● **What you should do**
According to the project review comments, how many minutes were spent, by estimate, on reviewing?

● **Selected text**
*** Begin section ***

Estimated hours spent reviewing:

45 minutes

Review Comments:

Overall I really liked your project, here are some things I specifically liked:

  • The repo is very organized and easy to follow
  • The EDA is well done and has a nice balance of charts and discussion
  • The flowchart is nice and clear/easy to follow

A couple of minor suggestions below:

  • I think some of the scripts in the /src directory could be merged/combined into one .py file. For example stocks-trends-merge.py, stocks-price-merge.py, price_trend_merger.py could be merged into one document where the code happens sequentially.
  • For the above, you could also consider moving the code into separate functions in a merged script, and then call these 3 functions from a main function (this improves code modularity).
  • You could consider moving the eda files and the pandas profiling report could be moved to a separate directory called /eda, which would then allow /src to only contain python and R files.
  • I would add a list of your names in our report (as authors)
  • I would suggest adding a section for License in your README, it could say something like "The source code for the site is licensed under the MIT license"
  • In the data folder, you could further separate these files by /processed and /raw to help with the overall project structure
  • Minor but there is are a few files in the repo called to_be_deleted.txt, assuming you can delete these now

Attribution

This was derived from the JOSE review checklist and the ROpenSci review checklist.

*** End section ***

● **Supplied entries**
*** Begin section ***

Mg4CsAs3 in No. 123 was studied in LDA, where its volume equals 25.5 Å³/atom. LaPdAs in I41md was studied in rev-vdW-DF2, where its volume equals 22.6 Å³/atom.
{"compound": "HLiMgSe", "space_group": "R-3m", "method": "PBEsol0", "calculated band gap [eV]": 4.20}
- surface-bound C6H6 on the (321) facet of molybdenum, 1.67 nm² of surface per periodic cell: optB88-vdW//rev-vdW-DF2 (remark: not checked against measurements) average adsorption energy per adsorbate at a coverage of 0.6 nm⁻² (negative if bound) -2.28 eV, average adsorption energy per adsorbate at a coverage of 1.2 nm⁻² (negative if bound) -2.26 eV, average adsorption energy per adsorbate at a coverage of 1.8 nm⁻² (negative if bound) -2.25 eV, average adsorption energy per adsorbate at a coverage of 2.4 nm⁻² (negative if bound) -2.12 eV
- an adlayer of N(CH3)3 on Rh(111), 1.01 nm² cell: rev-vdW-DF2 average adsorption energy per adsorbate at a coverage of 1.0 nm⁻² (negative if bound) -1.33 eV, average adsorption energy per adsorbate at a coverage of 2.0 nm⁻² (negative if bound) -1.13 eV, average adsorption energy per adsorbate at a coverage of 3.0 nm⁻² (negative if bound) -0.96 eV
- surface-bound AlCl on the (0001) facet of ruthenium, 1.02 nm² of surface per periodic cell: optB88-vdW//rev-vdW-DF2 (remark: not checked against measurements; at best metastable in rev-vdW-DF2) average adsorption energy per adsorbate at a coverage of 11.8 nm⁻² (negative if bound) -2.80 eV
- surface-bound CH3 on the (111) facet of iridium, 1.03 nm² of surface per periodic cell: rev-vdW-DF2 (remark: the surface itself rearranges; a forced packing, past saturation) average adsorption energy per adsorbate at a coverage of 12.6 nm⁻² (negative if bound) -1.28 eV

*** End section ***

● **Completed exercise**
45 minutes